3rd Period Thoughts: The Wild would cash in on the power play early in the 3rd, as Koivu found Spurgeon all alone on a back door pass and he buried it by Price who really had no chance to make the save. 5-1 Wild. With a 4-goal lead the Wild would go into coast mode. The Wild were content to try to play a lazy game of keep away and this only invited the Canadiens to keep attacking and make this a game. A turnover by Tyler Ennis who found himself getting clobbered along the boards by Max Pacioretty and the puck moved out front where Andrew Shaw beat Dubnyk with a quick shot. 5-2 Wild. The Wild still seemed pretty sleepy as did their goaltender Devan Dubnyk who seemed to lose his focus a bit. Brendan Gallagher would beat Dubnyk on a sharp angle shot that snuck through his leg pads as he tried to hug the post. 5-3 Wild with a little over 5 minutes left to play and it appeared as though the Habs may make a game of this. The next few minutes certainly did not boost anyone’s confidence as Dubnyk looked like Curly from the 3 Stooges in the crease as he lost his stick and was guessing on shots. Fortunately the puck stayed out and the Wild were able to regroup. The Canadiens would pull Price for an extra attacker and the Wild promptly stole the puck and Foligno connected on long empty net goal. 6-3 Wild. The 3-goal cushion restored, it helped demoralize the Habs just enough and the Wild seemed to breathe a sigh or relief at the game’s end while the coaches sort of shook their heads in disapproval as they left for the locker room.
Dubnyk looked decent through the first two periods, but then his focus would fade a bit and he gave up two fairly soft goals in the 3rd period. As was the case last week against the New York Islanders, the goals given up didn’t really matter but the team isn’t going to light the lamp 6 times most nights. I thought Dumba did have a pretty good game at both ends. Jonas Brodin and Jared Spurgeon were very solid as well. The penalty kill was perfect again.

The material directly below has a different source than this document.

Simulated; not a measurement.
{"property": "core-level binding energies and their shifts (XPS)", "surface": "bare NiAl(110)", "species": "EtSH (ethanethiol), adsorbed whole. Its S is bonded to 1 Ni of the surface.", "structure_from": "r²SCAN+rVV10 in our DFT code relaxed it, after a search with a learned potential. It's the lowest structure found in which the adsorbate stays whole, and its reactions, which may lead lower, weren't searched for. In that functional it lies at -0.82 eV from the clean slab and the free adsorbate.", "series": ["Core levels after adsorption of H2S and the thiols, RSH, on bare NiAl(110), changing the group R", "Core levels after adsorption of ethyl compounds, EtX, on bare NiAl(110), changing the head group X", "Core levels after adsorption of EtSH on bare silicides and aluminides, changing the compound"], "slab": "The slab was cut from the bulk crystal, with 4 atomic layers. The lowest 2 are held at the bulk's places. Here its cell has 32 Ni, 32 Al, 2 C, S and 6 H in all, on 0.92 nm², which makes 1.08 of the added species per nm².", "definition": "A binding energy is the energy that takes one electron out of that atom's core shell, with the other electrons relaxed and the nuclei held, as in the main line of an X-ray photoelectron spectrum (XPS). It counts from the Fermi level. For a shift from a gas, the clean face's work function is added. A shift is this line less the other, so that a positive one is a higher binding energy. Its initial-state part is the change in the depth of the shell's Kohn–Sham level without a hole, and its final-state part is the rest, which is negative where the hole is better screened. Satellites, multiplets and vibrations are left out.", "method": "Plane-wave PAW DFT in VASP 6.6.1, in r²SCAN, RPBE and PBEsol, all on that one structure, with a cutoff of 450 eV, real-space projectors, Gaussian smearing of 0.15 eV, a Γ-centred 3×3 mesh, and the Coulomb kernel cut off across the vacuum. The PAW files are Ni, Al_GW, C, S_GW and H. Each energy is the difference of two self-consistent total energies, with and without the hole (ΔSCF). The hole is spherical and has no spin, and the rest of the core is frozen. The runs have no spin. The electron goes to the Fermi level. Our own classical correction, for a charge and its mirror image with the calculated dipole, takes out the repulsion of the hole's periodic images. Charges are Bader's, from critic2, and count the hole's own. They're only a rough guide to a shift, since a hole makes its atom's basin swell, and the border between two atoms of one element moves easily. So a species' gain of Bader electrons overstates what the hole draws from the slab, most of all where its atom is bonded to the surface. A bond here is a distance within about 0.4 Å of the sum of two covalent radii.", "scale": "The calculation gives only differences, so each functional is made to match one measured line of each element, which no shift depends on: S 2p3/2 at 170.2 eV in H2S gas (as given by Jolly, 1980); C 1s at 290.84 eV in CH4 gas (as given by Wang and Chong, 2025); Ni 2p3/2 at 852.8 eV from the Fermi level in NiAl (as given by Hsu et al., 1988); Al 2p3/2 at 72.7 eV from the Fermi level in aluminium (as given by Preobrajenski et al., 2021).", "known_errors": "Our lab check was on faces of metals, clean and with atoms or small molecules. r²SCAN missed 19 measured shifts of the substrate's own top atoms by 0.07 eV on average, or 20% of their mean size (RPBE by 0.06 eV and PBEsol by 0.06 eV), and by 0.1 at most, and had the right sign in 15 of the 15 of 0.2 eV or more. It missed 34 binding energies by 0.20 eV on average, or 0.05% (RPBE by 0.26 eV and PBEsol by 0.27 eV), and by 0.7 at most. In a change of those from one species or surface to another it missed by 0.29 eV, or 23% of the changes' mean size. That met our own marks. It had no case like this one, with such a species on this sort of substrate, so these values' errors may be larger. The scale of Al is set in a metallic crystal, and carries over to other materials less well. On such scales r²SCAN's binding energies of gases were off from measurements by -0.1 to +0.1 eV for Sn, -1.2 to -0.3 eV for Ti, -1.1 to -0.3 eV for Cr, +0.3 to +0.4 eV for Fe and +0.2 to +0.9 eV for Co (at most 0.3%), and no other element was tested. A distance between such a line and another element's has that error too, and shifts between like compounds should be surer. In the tests by which we chose the PAW files, r²SCAN's shifts between molecules differed on average from those of all-electron PySCF, whose whole core relaxes, by 0.08 eV for S (1%; 6 molecules; 0.06 eV in the final-state part alone), 0.06 eV for C (1%; 10 molecules; 0.03 eV in the final-state part alone), 0.00 eV for Ni (in a shift of only 0.2; 2 molecules; 0.18 eV in the final-state part alone) and 0.11 eV for Al (5%; 6 molecules; 0.07 eV in the final-state part alone). In tests on Al, Cu or Ru, a line moved by 0.02 eV on average and 0.07 at most with the holes twice as far apart, at the same coverage (6 holes, in PBEsol); by 0.01 eV on average and 0.02 at most with a finer k-mesh (6 holes, in PBEsol); by 0.04 eV on average and 0.14 at most with a cutoff of 600 eV and exact projectors (6 holes, in r²SCAN). At the top of a tall species the holes' distance moved one by 0.11 eV. No thicker slab of a metal was tested. No shift of a surface species from a free molecule was checked against measurements, and such a one also has the error of the face's vacuum level. The lines are for this coverage, and include the field of the species in the other cells. In three PBEsol tests outside metals, a quarter of the coverage moved a line by 0.14 to 0.37 eV, or 14 to 27% of the species' change to the vacuum level. A line also depends on its structure: bonds 0.02 Å shorter moved one molecule's Hf 4f by 0.22 eV.", "substrate": {"about": "Its own lines are of a hole in a supercell of 128 atoms of the bulk crystal, at the slab's calculated lattice. The scales' crystals have lattices of their own, so even a pure metal's line can differ a little from the one that sets its scale.", "binding_energy_eV": {"Ni 2p3/2": {"r²SCAN": 852.87, "RPBE": 852.87, "PBEsol": 852.87}, "Al 2p3/2": {"r²SCAN": 72.42, "RPBE": 72.48, "PBEsol": 72.46}}, "clean_face's_work_function_eV": {"r²SCAN": 4.83, "RPBE": 4.62, "PBEsol": 4.81}, "work_function_with_the_species_in_r²SCAN_eV": 3.77}, "lines": [{"line": "S 2p3/2", "atom": "S1", "which_is": "S in EtSH, bonded to H and C, and to Ni of the surface", "atoms_like_it_with_itself": 1, "bond_lengths_ang": {"H": [1.35], "C": [1.83], "surface Ni": [2.23]}, "height_over_the_clean_face's_outermost_heavy_atom_ang": 2.3, "binding_energy_eV": {"r²SCAN": 163.69, "RPBE": 163.67, "PBEsol": 163.67}, "shifts": [{"from": "free EtSH's S bonded to H and C", "eV": {"r²SCAN": -0.66, "RPBE": -0.87, "PBEsol": -0.74}, "initial-state_part_in_r²SCAN_eV": 2.37, "final-state_part_in_r²SCAN_eV": -3.03}], "in_r²SCAN": {"bader_charge_without_and_with_the_hole_e": [-0.01, -0.15], "species'_gain_of_bader_electrons_with_the_hole": 0.63, "correction_for_the_hole's_images_already_included_eV": -0.03}}, {"line": "C 1s", "atom": "C2", "which_is": "C in EtSH, bonded to 2 H, C and S", "atoms_like_it_with_itself": 1, "bond_lengths_ang": {"H": [1.09, 1.09], "C": [1.51], "S": [1.83]}, "height_over_the_clean_face's_outermost_heavy_atom_ang": 3.2, "binding_energy_eV": {"r²SCAN": 285.36, "RPBE": 285.32, "PBEsol": 285.34}, "shifts": [{"from": "free EtSH's C bonded to 2 H, C and S", "eV": {"r²SCAN": -1.36, "RPBE": -1.53, "PBEsol": -1.43}, "initial-state_part_in_r²SCAN_eV": 1.22, "final-state_part_in_r²SCAN_eV": -2.58}], "in_r²SCAN": {"bader_charge_without_and_with_the_hole_e": [-0.1, -1.08], "species'_gain_of_bader_electrons_with_the_hole": 0.59, "correction_for_the_hole's_images_already_included_eV": -0.08}}, {"line": "C 1s", "atom": "C3", "which_is": "C in EtSH, bonded to 3 H and C", "atoms_like_it_with_itself": 1, "bond_lengths_ang": {"H": [1.09, 1.09, 1.09], "C": [1.51]}, "height_over_the_clean_face's_outermost_heavy_atom_ang": 4.7, "doubt": "The holes in all the cells together lower the work function to under 2 eV, so the species probably draws too many electrons. In one such test, putting the holes twice as far apart cut those by 30%, and the line by 0.11 eV. The hole draws much of an electron from the slab, although it lies over 4 Å above the surface. That state may be weak in a spectrum, whose main line would then lie higher.", "binding_energy_eV": {"r²SCAN": 285.92, "RPBE": 285.85, "PBEsol": 285.84}, "shifts": [{"from": "free EtSH's C bonded to 3 H and C", "eV": {"r²SCAN": -0.15, "RPBE": -0.39, "PBEsol": -0.27}, "initial-state_part_in_r²SCAN_eV": 1.26, "final-state_part_in_r²SCAN_eV": -1.41}], "in_r²SCAN": {"bader_charge_without_and_with_the_hole_e": [0.04, -1.12], "species'_gain_of_bader_electrons_with_the_hole": 0.57, "correction_for_the_hole's_images_already_included_eV": -0.19}}, {"line": "Ni 2p3/2", "atom": "Ni4", "which_is": "surface Ni bonded to 6 Al and 4 Ni, and to S of the species", "atoms_like_it_with_itself": 1, "bond_lengths_ang": {"Al": [2.5, 2.5, 2.53, 2.53, 2.53, 2.54], "Ni": [2.9, 2.91, 2.93, 2.95], "species S": [2.23]}, "height_over_the_clean_face's_outermost_heavy_atom_ang": 0.0, "binding_energy_eV": {"r²SCAN": 852.83, "RPBE": 852.81, "PBEsol": 852.81}, "shifts": [{"from": "the substrate's own line", "eV": {"r²SCAN": -0.04, "RPBE": -0.06, "PBEsol": -0.07}, "initial-state_part_in_r²SCAN_eV": 0.09, "final-state_part_in_r²SCAN_eV": -0.13}], "in_r²SCAN": {"bader_charge_without_and_with_the_hole_e": [-1.22, -0.48], "correction_for_the_hole's_images_already_included_eV": 0.0}}], "agreement_of_the_functionals": {"shifts_whose_sign_they_agree_on": 3, "shifts_whose_sign_they_disagree_on": 0, "other_shifts_within_0.1_eV_of_zero_in_one_or_more": 1, "their_mean_span": "0.16 eV, or 29% of the shifts' mean size"}, "clean_face's_top_atoms'_binding_energies_in_r²SCAN_eV": ["Ni bonded to 6 Al and 4 Ni, 0.2 Å deep: 852.50", "Ni bonded to 8 Al and 6 Ni, 2.1 Å deep: 852.83"], "structure": {"about": "In Å, with z along the outward normal. The atoms with lines are numbered, and the rest of the species and the slab's nearest atoms follow.", "cell_ang": [[11.43, 0.0, 0.0], [-5.715, 8.082, 0.0], [0.0, 0.0, 22.0]], "atoms": ["S1 0.00 0.00 0.00", "C2 -1.33 -0.90 0.89", "C3 -1.17 -0.79 2.40", "Ni4 -0.14 -0.12 -2.22", "H -1.99 -1.32 2.89", "H -0.23 -1.26 2.73", "H -1.17 0.24 2.72", "H -1.33 -1.93 0.54", "H -2.24 -0.43 0.53", "H 1.02 -0.79 0.41", "Al -1.61 -2.15 -2.34", "Al 1.32 -2.15 -2.33", "Al 1.26 -0.10 -4.33", "Al -1.55 -0.10 -4.32", "Al 1.32 1.95 -2.32", "Al -1.62 1.94 -2.31", "Ni 2.75 -0.10 -2.47", "Ni -3.04 -0.11 -2.46", "Ni -0.14 -2.11 -4.37", "Ni -0.15 1.91 -4.36"]}, "run_times": ["the ground state of a slab in VASP, in PBEsol and then RPBE and then r²SCAN (73 atoms): 1,315 s on 16 vCPUs (AMD EPYC).", "a core hole of a slab in VASP, in PBEsol and then RPBE and then r²SCAN, 4 runs (73 atoms): 753 to 1,320 s each on 16 vCPUs (AMD EPYC, Intel Xeon)."]}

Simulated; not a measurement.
{"step": "AlClI3* → AlClI2* + I*", "face": "Al₃Ti(110)", "about": "Part of a network of reactions for the thermal atomic layer deposition of Al3Ti on itself. The slab was cut from the crystal at rev-vdW-DF2's lattice (a = 3.833, c = 8.610 Å), and is 8.1 Å thick, with its lowest 57% of atoms held and Al outermost. In rev-vdW-DF2 it had the lowest surface energy of 23 endings of 9 low-index faces that aren't polar, each in its smallest cell, at chemical potentials midway between those of the film's equilibria with its two neighbouring solids. In rev-vdW-DF2's tests of this slab with Cl, CO and an adatom, a finer k-mesh than the energies' moved an energy of adsorption by up to 0.03 eV (1.9%), a wider cell (where the site was the same) by 0.007 eV (0.5%), and more held layers by 0.07 eV (4.5%), where the percentages are of those energies' mean size.", "method": "Plane-wave PAW DFT in our DFT code. rev-vdW-DF2 made the structures and vibrations, from starts that learned potentials proposed, and r²SCAN+rVV10, optB88-vdW and RPBE are single points on those structures. optB88-vdW is close kin to rev-vdW-DF2, so their agreement shows little, and RPBE has no dispersion, so it binds large fragments too weakly. A star marks what is adsorbed. Each fragment is alone in its cell on a clean face, where a film that grows is crowded and rough. Energies are electronic, with no zero-point energy unless they say so. The slab is Al66Ti18, with its lowest 48 atoms held, in a cell of 1.40 nm² by 27.5 Å, with a dipole correction. Its k-mesh is 2×2 shifted for structures and 3×3 shifted for energies, which are extrapolated from a Gaussian smearing of 0.2 eV. Each energy had a search for lower electronic states. rev-vdW-DF2's also tested for a magnet, and the other methods have spin only where it found one. Reactants and products are each at their lowest found, and apart, from runs that aren't among those timed here. Atoms count as bonded within 1.22 times the sum of their covalent radii plus 0.1 Å, and hollows of different stacking aren't told apart.", "search": "The learned potential PET-MAD began 18 scans and 40 guesses with the bonds half made, and refined the lowest, which it also tried at 24 other places. Another learned potential climbed from 32 copies of the lowest tops. A second search began from a low pose of AlClI3* that DFT had relaxed, and DFT also tried pulling that apart. DFT tried 4 of the lowest paths, and a lower one may exist. Moves between sites and conformers are taken to be faster than the step. One calculator jumped between all these structures, which is the likely cause of any warning on its trajectory's energy.", "known_errors": ["Against 15 barriers of small molecules on Ru, Rh, Ir and NiAl, derived from measurements (three are those of functionals that match molecular beams, one of them RPBE), the mean absolute error was 0.41 eV (46% of the mean size) in rev-vdW-DF2, 0.50 (55%) in r²SCAN+rVV10, 0.35 (39%) in optB88-vdW and 0.16 (18%) in RPBE. On average rev-vdW-DF2 put the 7 from the gas 0.56 eV (77%) too low, the 5 splittings on the surface 0.29 eV (31%) too low and the 3 recombinations 0.28 eV (22%) too high. In rev-vdW-DF2, 29 differences between them of over 0.2 eV (0.87 on average) were 58% off, and 86% had the right sign. So rev-vdW-DF2 missed our pass mark (0.2 eV and 25%, with differences under 50% off and 85% right in sign). RPBE met it. Trends between faces are barely tested. No measured case had a halogen, a precursor or a large ligand, or was on Mo or a silicide.", "In all 26 whole reactions that were checked against tabulated enthalpies (of metal halides, carbonyls and RuO₄), all four methods put the way from the gaseous precursor to the film too far uphill, by a mean 1.6 to 1.9 eV a molecule (47% to 57% of the mean size). Their spread doesn't show this error, and how it's shared among the steps is unknown.", "A random 162 steps were searched again on PET-MAD alone, about three times as hard and from another seed. In rev-vdW-DF2 its top was over 0.1 eV lower (about 14% of a typical barrier) in 24, and that much higher in 11. Only 10 of the lower ones were converged saddles that lead to the products, and those were at most 0.5 eV lower.", "As a test of the program alone, VASP made r²SCAN+rVV10 single points on the same structures for 83 steps of smaller fragments without spin. Its barriers differed from our DFT code's by a mean 0.003 eV (0.5% of their mean size), and by at most 0.01."], "outcome": "The top is a saddle that was converged on DFT's forces, with a negative curvature along its mode. DFT relaxations from its two sides gave the structures before and after it. The Al–I distance is already 3.40 Å in the minimum before this saddle, as such a bond is stretched in the reactant too.", "top_above_the_reactants_eV": {"rev-vdW-DF2": 0.01, "r²SCAN+rVV10": 0.02, "optB88-vdW": 0.01, "RPBE": 0.0, "range": "0.02 eV, of values near zero (0.01 eV without RPBE)"}, "reaction_energy_eV": {"rev-vdW-DF2": -0.75, "r²SCAN+rVV10": -0.9, "optB88-vdW": -0.74, "RPBE": -0.94, "range": "0.20 eV, 24% of their mean size (0.16 eV without RPBE)", "signs": "agree"}, "rates": {"about": "By transition-state theory, at kT/h over the highest in free energy of the top and the two sides, with no tunnelling, diffusion or count of equivalent paths. Where two fragments meet, a constant is per site, and is to be multiplied by both coverages. The adsorbate's atoms vibrate harmonically on a rigid slab, with imaginary modes and those under 50 cm⁻¹ raised to that, which understates the entropy of what is loosely bound.", "°C": [200, 300, 400], "forward": {"rev-vdW-DF2_zero_point_change_to_the_top_eV": 0.0, "rev-vdW-DF2_prefactor_over_the_top_at_300_°C_per_s": "1.5e+12", "log10_rate_constant_per_s": {"rev-vdW-DF2": [12.1, 12.1, 12.1], "r²SCAN+rVV10": [12.0, 12.1, 12.1], "optB88-vdW": [12.1, 12.2, 12.2], "RPBE": [12.2, 12.2, 12.2], "range": [0.2, 0.1, 0.1], "range_without_RPBE": [0.1, 0.1, 0.1]}}, "backward": {"rev-vdW-DF2_zero_point_change_to_the_top_eV": 0.0, "rev-vdW-DF2_prefactor_over_the_top_at_300_°C_per_s": "2.5e+12", "log10_rate_constant_per_s": {"rev-vdW-DF2": [4.4, 5.8, 6.8], "r²SCAN+rVV10": [2.7, 4.4, 5.6], "optB88-vdW": [4.5, 5.9, 6.9], "RPBE": [2.4, 4.1, 5.4], "range": [2.1, 1.8, 1.5], "range_without_RPBE": [1.8, 1.5, 1.3]}}}, "in_rev-vdW-DF2": {"apart": {"AlClI3*": "Al to 4 Al and 1 Ti; I to 2 Al (×2)", "AlClI2*": "Al to 4 Al and 1 Ti; Cl to 1 Al; I to 1 Al (×2)", "I*": "I to 2 Al"}, "along_the_path": {"before": {"eV_against_the_top_on_the_structures_mesh": -0.01, "parting_Al1–I5_Å": 3.4, "bonded": "Al to 4 Al and 1 Ti; I to 2 Al (×2)"}, "top": {"eV_against_the_top_on_the_structures_mesh": 0.0, "parting_Al1–I5_Å": 3.6, "bonded": "Al to 4 Al and 1 Ti; I to 2 Al (×2)"}, "after": {"eV_against_the_top_on_the_structures_mesh": -0.77, "parting_Al1–I5_Å": 3.74, "bonded": "Al to 4 Al and 1 Ti; Cl to 1 Al; I to 2 Al (×2); I to 1 Al"}}, "at_the_top": {"bonds_to_the_slab_Å": {"Al1–Ti(s)": [2.68], "Al1–Al(s)": [2.94, 2.94, 2.95, 2.96], "I3–Al(s)": [2.81, 2.95], "I5–Al(s)": [2.74, 3.17]}, "own_bonds_Å": {"Al1–Cl2": 2.18, "Al1–I4": 2.64}, "bader_charge_e": -1.75, "bader_charges_e": {"Al1": 1.02, "Cl2": -0.82, "I3": -0.65, "I4": -0.67, "I5": -0.63}, "work_function_eV": {"clean": 4.3, "with_it": 5.07}, "d_band_centre_of_the_bonded_atoms_when_clean_eV": 1.23, "largest_move_of_a_slab_atom_Å": 0.17, "wavenumbers_cm-1": "16i 25 27 43 51 56 60 90 95 98 108 136 182 275 431", "structure_Å": "Al1 0.00 0.00 1.47; Cl2 1.74 0.00 2.79; I3 -0.15 -3.16 2.42; I4 -2.18 0.44 2.90; I5 0.40 3.46 2.38; Ti(s) -0.01 0.01 -1.21; Al(s) -1.41 -2.19 0.10; Al(s) 1.40 2.24 0.13; Al(s) 1.38 -2.21 0.08; Al(s) -1.39 2.20 0.10"}}, "notes": ["Past the top further bonds part, to give AlClI* + 2 I*, so the path doesn't end at the equation's products, and any backward rate follows only from detailed balance."], "doubts": [], "run_times": ["a search for a fragment's poses with the learned potential PET-MAD (89 atoms): 451 s on 16 vCPUs (AMD EPYC).", "a search for a step's saddles with the learned potential PET-MAD, 2 runs (89 atoms): 882 to 1,187 s each on 16 vCPUs (AMD EPYC).", "rev-vdW-DF2 search for a saddle and its ends in our DFT code, with the learned potential PET-MAD choosing the steps, 4 runs (89 atoms): 644 to 6,482 s each on 16 vCPUs (AMD EPYC, Intel Xeon).", "rev-vdW-DF2 relaxation of a slab in our DFT code (84 atoms): 22 s on 16 vCPUs (AMD EPYC).", "rev-vdW-DF2 single point on a slab in our DFT code, with a search for lower electronic states, 3 runs (84 to 89 atoms): 15 to 575 s each on 16 vCPUs (AMD EPYC, Intel Xeon).", "r²SCAN+rVV10 single point on a slab in our DFT code, with a search for lower electronic states, 2 runs (84 to 89 atoms): 85 to 144 s each on 16 vCPUs (AMD EPYC).", "optB88-vdW single point on a slab in our DFT code, with a search for lower electronic states, 2 runs (84 to 89 atoms): 29 to 50 s each on 16 vCPUs (AMD EPYC).", "RPBE single point on a slab in our DFT code, with a search for lower electronic states, 2 runs (84 to 89 atoms): 21 to 33 s each on 16 vCPUs (AMD EPYC).", "searches for saddles and their ends with a learned potential, and not DFT (89 atoms): 6 s on one shared H100.", "rev-vdW-DF2 force constants of an adsorbate by finite differences in our DFT code (89 atoms): 363 s on 16 vCPUs (AMD EPYC)."]}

Offensively the Wild took advantage of an ugly performance by Carey Price. Yet give the Wild credit for sending pucks on goal and jumping out to a good lead in the 1st period. The power play had much better puck movement and were working to create quick shots which were far better chances. Spurgeon’s power play ends a scoreless a long streak of futility with the man advantage. The Staal, Niederreiter, Kunin line looked terrific and even though Kunin didn’t end up on the score sheet he had some good chances working with Niederreiter. It was also good to see Cullen light the lamp and get a helper after a slow start to the season.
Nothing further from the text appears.